Interleaving bzip2 and non-bzip2 data


I am looking at making a file format that interleaves two types of chunks of raw bytes.

One chunk will contain a block of bzip2-compressed data, which has a header containing the usual bzip2 magic number (BZh9).

The second chunk will consist of the other data of interest, which has a header containing a different magic number (TBD).

The two magic numbers would be used for seeking, identifying and processing the two data block types differently.

My question is: Is there a magic number I can pick for the second block type, which would very unlikely (or better, impossible) to be found inside a bzip2-compressed block of bytes?

In other words, are there particular bytes that bzip2 excludes or would be probabilistically unlikely to use when compressing, within some statistical threshold, which I could use for a header for another data type in the same file?

One option is that, when I find header bytes for a second block type, I would simply try to process data in the second block type, and if that processing fails, then I assume I am accidentally inside a compressed bzip2 block. But I'd like to know if there is the possibility that there are bytes that would not be found in a bzip2 block, or would not be likely to be found.


Solution

  • No. bzip2 compressed data can contain any pair of bytes, essentially all with equal probability. All you could do would be to define a longer series of bytes as the signature, to reduce the probability that that series accidentally appears in the compressed data. But it still could.

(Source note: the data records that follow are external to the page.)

time-dependent r²SCAN gives Ru2B3 in P63/mmc a position of the main maximum of −Im(1/ε) in TD-DFT of 27.6 eV.

time-dependent LDA gives elpasolite AlNaK2H6 a position of the main maximum of −Im(1/ε) in TD-DFT of 12.8 eV.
Calculated properties

- monoclinic intermetallic Ni2Co2PtAl5 (C2/m): r2SCAN (remark: doubtful: a missing or small moment may come from starting with too little spin, or none) DOS near E_F (about ±0.2 eV) 0.558 states/eV per atom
Simulation summary

PdRh₄ (Immm, No. 71), (001) face, 20.2 Å film by r²SCAN → density of states N(E) averaged over approximately E_F ± 0.2 eV 1.663 states/eV per atom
DFT results

β-P₂W, -1% biaxial strain in the (001) plane / HSE06 / average volume per atom 14.3 Å3/atom [experiment: unstrained P2W (Cmc21): volume 14.64 Å³/atom (diffraction)]
BaAu2Si (space group Pmmn) / mBEEF / average volume per atom 24.9 Å3/atom
Cl₂LiO₄Sb₃ (space group Amm2) / r2SCAN / average volume per atom 16.5 Å3/atom
Au₂MgSc (space group P4/mmm) / MS-B86bl / average volume per atom 18.6 Å3/atom
Mg2Sc6BO (space group Fm-3m) / WC / average volume per atom 19.2 Å3/atom
IrMgTaZn (space group F4̄3m) / r2SCAN / average volume per atom 15.5 Å3/atom
Ge₅Si₂Sn (space group Amm2) / r2SCAN+SOC / average volume per atom 23.5 Å3/atom
chalcopyrite CdP₂Si, +1.5% uniaxial strain along [100] / LDA / average volume per atom 20.5 Å3/atom
hexagonal-diamond Ge (space group P6₃/mmc) / PBEsol / average volume per atom 22.8 Å3/atom [experiment: Ge (Fd-3m): volume 22.64 Å³/atom (298 K, diffraction)]
CuCd2GaTe4 (space group I-42m) / optB88-vdW / average volume per atom 31.9 Å3/atom
Mg₄O₅Zn (space group I4/m), +1.5% biaxial strain in the (100) plane / LDA / average volume per atom 9.4 Å3/atom
Mg₂O₄Ti (space group P3̄m1) / PBEsol / average volume per atom 11.3 Å3/atom
Au₂BaGaGe (space group I4̄m2) / rev-vdW-DF2 / average volume per atom 23.7 Å3/atom
MoSi2-type AlAu₂ / PBEsol / average volume per atom 16.1 Å3/atom
GeS₂Se₆Sn₃ (space group P3m1) / SevenNet-0+D3(BJ) (machine-learned potential) / average volume per atom 24.1 Å3/atom
ZnCd3SSe2Te (space group Cm), +2% uniaxial strain along [010] / r2SCAN / average volume per atom 27.9 Å3/atom
SeTe₂ (space group P6₃mc) / BEEF-vdW / average volume per atom 32.5 Å3/atom
Hf3N (space group P6322) / LDA / average volume per atom 16.5 Å3/atom
Sr3Al2As4 (space group C2/c), +1.5% biaxial strain in the (100) plane / PET-OMat-S (machine-learned potential) / average volume per atom 28.0 Å3/atom
CuNb (space group P4/mmm) / PBEsol / average volume per atom 14.5 Å3/atom
Al₂S₄Sr (space group I422), +0.8% biaxial strain in the (110) plane / PBEsol / average volume per atom 23.0 Å3/atom
LaPt2Ga (space group R-3m) / PBEsol / average volume per atom 20.3 Å3/atom
AlLiPdZr (space group F4̄3m) / PBEsol / average volume per atom 15.6 Å3/atom
NiTi₂W (space group P4/mmm) / HSEsol / average volume per atom 14.3 Å3/atom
First-principles data

| formula | symmetry | system | theory | result |
|---|---|---|---|---|
| ScCrB4 | Cmmm, orthorhombic | - | r²SCAN | cell volume per atom 9.0 A^3/atom |
| Li2OsO3 | C2/m | - | r²SCAN | cell volume per atom 8.6 A^3/atom |
| Hf3Se2S4 | P-3m1, trigonal | - | r2SCAN+rVV10 | cell volume per atom 23.3 A^3/atom |
| FeMoO3 | Pnma, orthorhombic | element: Mo | PBEsol+U+V | average linear-response Hubbard U 4.67 eV; mean extended Hubbard parameter V for metal–ligand pairs (linear response) 1.12 eV; d-orbital contribution to the valence band maximum from PBEsol+U+V 56 % |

    The bzip2 format is self-terminating, so if you're willing to take the time to decode the bzip2 data, you can always find where the next thing is.

    To answer the question in a comment, the entire bzip2 stream necessarily terminates on a byte boundary. The last byte may have 0 to 7 bits of zero pad. You can search backwards from the start of your second stream component to look for the bzip2 end marker 0x177245385090 (first 12 decimal digits of the square root of pi), which can start at any bit in a specific byte. It would be 80 to 87 bits back.